18 These are the "battens" to which the ground of appeal refers. Counsel argues that this material should not have been relied upon, as it was by the learned trial Judge, because it was not put to the appellant or his witness and indeed it was not evidence elicited from Buck in chief, but was given by way of fair answers to questions put in cross-examination. No doubt an application could have been made to re-open the appellant's case and recall him but it appears that no such course was taken. In my opinion, there was no impediment to Jackson J relying upon this evidence of a readily available procedure which would have obviated the need to lift the object at all but would have allowed it to be slid into its final position.

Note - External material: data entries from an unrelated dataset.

Relaxed structures from a DFT study of interstitial B in GeO2 (P42/mnm)

They can include metastable forms and reference structures, such as a clean host or a free molecule. Learned potentials proposed many of the starting structures, and made any amorphous part.

A periodic cell (BGe32O64, charge +3), relaxed in HSE06:
97
Lattice="0 8.8233 -5.7402 8.8233 0 -5.7402 -8.8233 0 -5.7402" pbc="T T T"
O 1.095 8.096 -15.834
O -1.282 7.469 -14.384
O 1.323 5.731 -14.312
O -3.527 7.945 -12.956
O 0.848 3.486 -12.884
O -0.845 5.243 -12.927
Ge -2.151 6.606 -12.919
Ge 2.202 6.614 -12.886
O 0.867 8 -12.936
O 5.274 7.951 -12.903
Ge 8.613 8.807 -11.56
O 3.043 3.034 -11.46
O -1.366 3.051 -11.488
Ge -0.024 4.419 -11.492
Ge 4.427 4.437 -11.471
O -3.052 5.774 -11.487
O 1.339 5.761 -11.478
O -1.349 7.488 -11.489
O 3.056 7.468 -11.474
Ge 4.401 8.815 -11.479
O -5.893 7.715 -11.435
O -0.828 0.841 -10.069
Ge -2.232 2.225 -10.055
O 0.814 3.565 -10.055
O -5.231 5.261 -10.056
Ge -2.184 6.601 -10.058
O -3.588 7.986 -10.068
O 0.847 7.972 -10.053
Ge 2.185 2.416 -9.971
O -3.558 3.564 -10.048
O 5.253 3.57 -10.041
O -0.858 5.262 -10.049
O 3.542 5.271 -10.039
Ge -6.601 6.411 -9.967
Ge 2.194 6.628 -10.047
Ge 6.61 6.598 -10.039
O 5.268 7.96 -10.049
Ge -0.015 0.066 -8.574
O -3.042 1.348 -8.619
O 1.338 1.419 -8.614
O 5.687 1.356 -8.644
O -5.747 3.072 -8.624
O -1.345 3.064 -8.626
O 3.082 3.094 -8.572
O 7.445 3.051 -8.601
Ge -4.382 4.399 -8.593
Ge -0.034 4.428 -8.593
Ge 4.423 4.471 -8.607
O -3.07 5.764 -8.626
O 1.33 5.753 -8.625
O 5.787 5.777 -8.601
O -5.752 7.409 -8.614
O -1.376 7.476 -8.62
O 3.03 7.49 -8.591
Ge -4.4 8.76 -8.573
O 3.54 0.827 -7.196
O -5.202 0.869 -7.174
O -0.867 0.875 -7.164
Ge -6.555 2.22 -7.212
Ge -2.193 2.239 -7.196
Ge 6.557 2.221 -7.183
O -3.559 3.55 -7.161
O 0.856 3.579 -7.168
O 5.252 3.584 -7.187
O -5.272 5.247 -7.168
O -0.857 5.276 -7.162
Ge -2.222 6.587 -7.193
Ge 2.139 6.606 -7.216
O 0.786 7.957 -7.174
Ge 2.205 2.212 -7.143
O 3.559 5.34 -7.144
Ge -4.206 0.021 -5.818
Ge 4.431 4.408 -5.752
Ge 0.007 0.012 -5.739
O -7.349 1.108 -5.695
O 5.758 1.34 -5.749
O -3.054 1.391 -5.732
O 1.35 1.357 -5.734
O -1.36 3.063 -5.739
O 3.069 3.067 -5.738
Ge -0.02 4.389 -5.731
O -3.057 5.761 -5.739
O 1.366 5.793 -5.719
O -1.36 7.437 -5.733
B -6.62 0.001 -5.025
O -5.512 0.729 -4.355
O -0.861 0.867 -4.309
O 3.56 0.855 -4.314
Ge -2.203 2.229 -4.294
Ge 2.213 2.198 -4.31
O 0.865 3.555 -4.299
O -0.846 5.256 -4.3
Ge -0.007 0.003 -2.903
Ge 4.414 0.001 -2.903
O 1.379 1.338 -2.851
Ge -0.016 4.356 -2.866
O -0.89 0.882 -1.476

A periodic cell (BGe32O64, charge +1), relaxed in HSE06:
97
Lattice="0 8.8233 -5.7402 8.8233 0 -5.7402 -8.8233 0 -5.7402" pbc="T T T"
O 0.858 7.979 -15.788
O -1.372 7.477 -14.358
Ge -0.057 4.518 -14.334
O 3.068 7.485 -14.349
O 0.901 3.616 -12.956
O 0.817 7.901 -12.964
O -0.863 5.303 -12.893
Ge -2.228 6.638 -12.933
Ge 2.219 6.619 -12.926
O -3.549 7.994 -12.906
O 5.274 7.994 -12.93
Ge -0.052 8.711 -11.567
Ge -0.001 0.011 -11.465
O 1.349 1.368 -11.478
O -1.3 3.058 -11.498
Ge -4.368 4.425 -11.481
Ge 0.03 4.419 -11.482
Ge 4.405 4.428 -11.491
O -3.065 5.784 -11.497
O 1.358 5.795 -11.478
O 5.728 5.787 -11.491
O -5.757 7.484 -11.487
O -1.382 7.476 -11.461
O 3.063 7.516 -11.485
O 7.453 7.479 -11.478
Ge 2.199 2.204 -10.051
Ge -2.233 6.585 -10.05
O -0.857 0.861 -10.048
Ge -2.164 2.23 -10.047
O -3.463 3.614 -10.047
O 0.885 3.583 -10.048
O 5.256 3.589 -10.048
O -5.237 5.279 -10.048
O -0.849 5.27 -10.048
O 3.551 5.277 -10.048
Ge -6.601 6.626 -10.047
Ge 2.228 6.64 -10.047
Ge 6.583 6.649 -10.05
O -3.559 7.97 -10.048
O 0.862 8.015 -10.048
O 5.261 7.981 -10.048
O -5.598 2.982 -8.733
Ge -4.367 0.022 -8.597
Ge -0.001 0.011 -8.631
O -3.043 1.387 -8.612
O 1.35 1.369 -8.62
O -1.298 3.059 -8.598
O 3.069 3.065 -8.602
O 7.479 3.085 -8.604
Ge -4.369 4.425 -8.614
Ge 0.03 4.419 -8.614
Ge 4.405 4.428 -8.605
O -7.47 5.775 -8.629
O -3.063 5.786 -8.6
O 1.357 5.794 -8.618
O 5.73 5.789 -8.605
O -1.385 7.473 -8.636
O 3.064 7.516 -8.611
Ge -0.053 8.71 -8.53
O -0.938 0.783 -7.21
O -5.25 0.877 -7.18
O 3.574 0.878 -7.177
Ge -6.596 2.221 -7.184
Ge -2.192 2.212 -7.178
Ge 2.225 2.219 -7.171
Ge 6.631 2.212 -7.18
O -3.529 3.578 -7.164
O 5.293 3.578 -7.192
O -5.284 5.248 -7.196
O 3.539 5.246 -7.16
O -0.863 5.302 -7.204
Ge -2.228 6.637 -7.159
Ge 2.219 6.619 -7.172
O 0.902 3.616 -7.14
O 0.817 7.901 -7.132
O 1.168 1.283 -5.998
Ge 4.457 0.022 -5.759
O -5.751 3.067 -5.755
O -1.345 3.084 -5.751
Ge -0.058 4.518 -5.762
Ge -4.41 0.015 -5.732
O -3.027 1.355 -5.717
O 5.782 1.388 -5.744
O 1.355 5.776 -5.727
O 3.227 2.982 -5.62
O -5.26 0.872 -4.308
O -0.647 1.011 -4.308
O 3.717 0.95 -4.309
Ge 1.195 1.949 -4.308
Ge -2.242 2.282 -4.306
B 3.083 2.28 -4.312
O 0.695 3.665 -4.308
O -0.924 5.332 -4.308
Ge -4.41 0.015 -2.884
O -3.028 1.353 -2.899
O 1.169 1.283 -2.618
O -0.938 0.783 -1.406

A periodic cell (BGe32O64, net moment 1 μB), relaxed in HSE06:
97
Lattice="0 8.8233 -5.7402 8.8233 0 -5.7402 -8.8233 0 -5.7402" pbc="T T T"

19 In those circumstances, in my view, it cannot be said that the learned trial Judge erred in declining to draw the inference that a breach of the duty of care owed by the respondent to the appellant had been established. The appellant was an experienced worker. The task being undertaken was of a usual kind. He was in charge of the process and could direct the fellow worker how it was to be performed. He had the use of the forklift and the availability of bearers. He knew that if it was necessary he could seek and would obtain the assistance of the fellow worker who was the forklift driver. The 80 kg load was obviously too heavy to be lifted alone and the object on the pallet was of an awkward size. The lifting process he attempted and the twisting it involved was itself awkward and dangerous, contrary to the instructions he had been given by his previous employer about the correct way to lift heavy objects so as to minimise the risk of back injury.

20 This was not a case where further steps were required by the respondent to guard against an injury of this kind received as a result of the inadvertence or error of judgment of the worker. Nor was it the case that the respondent simply relied upon the common sense of the appellant and took no action itself to discharge its duty of care. This was simply a case where there was in place a safe system of work which could have


(Page 9)
    accommodated the task in question without appreciable risk of injury to the appellant. His injuries were received simply because he failed to follow that system.

21 In my opinion, for those reasons, the appeal should be dismissed. It follows that it is unnecessary in my view to deal with the appellant's complaints about the provisional assessment of damages which his Honour the trial Judge nonetheless undertook and I propose to say nothing about the issues raised in that regard.

22 OWEN J: I have read the reasons to be published by Murray J. I agree with them and his Honour's conclusions. I have nothing further to add.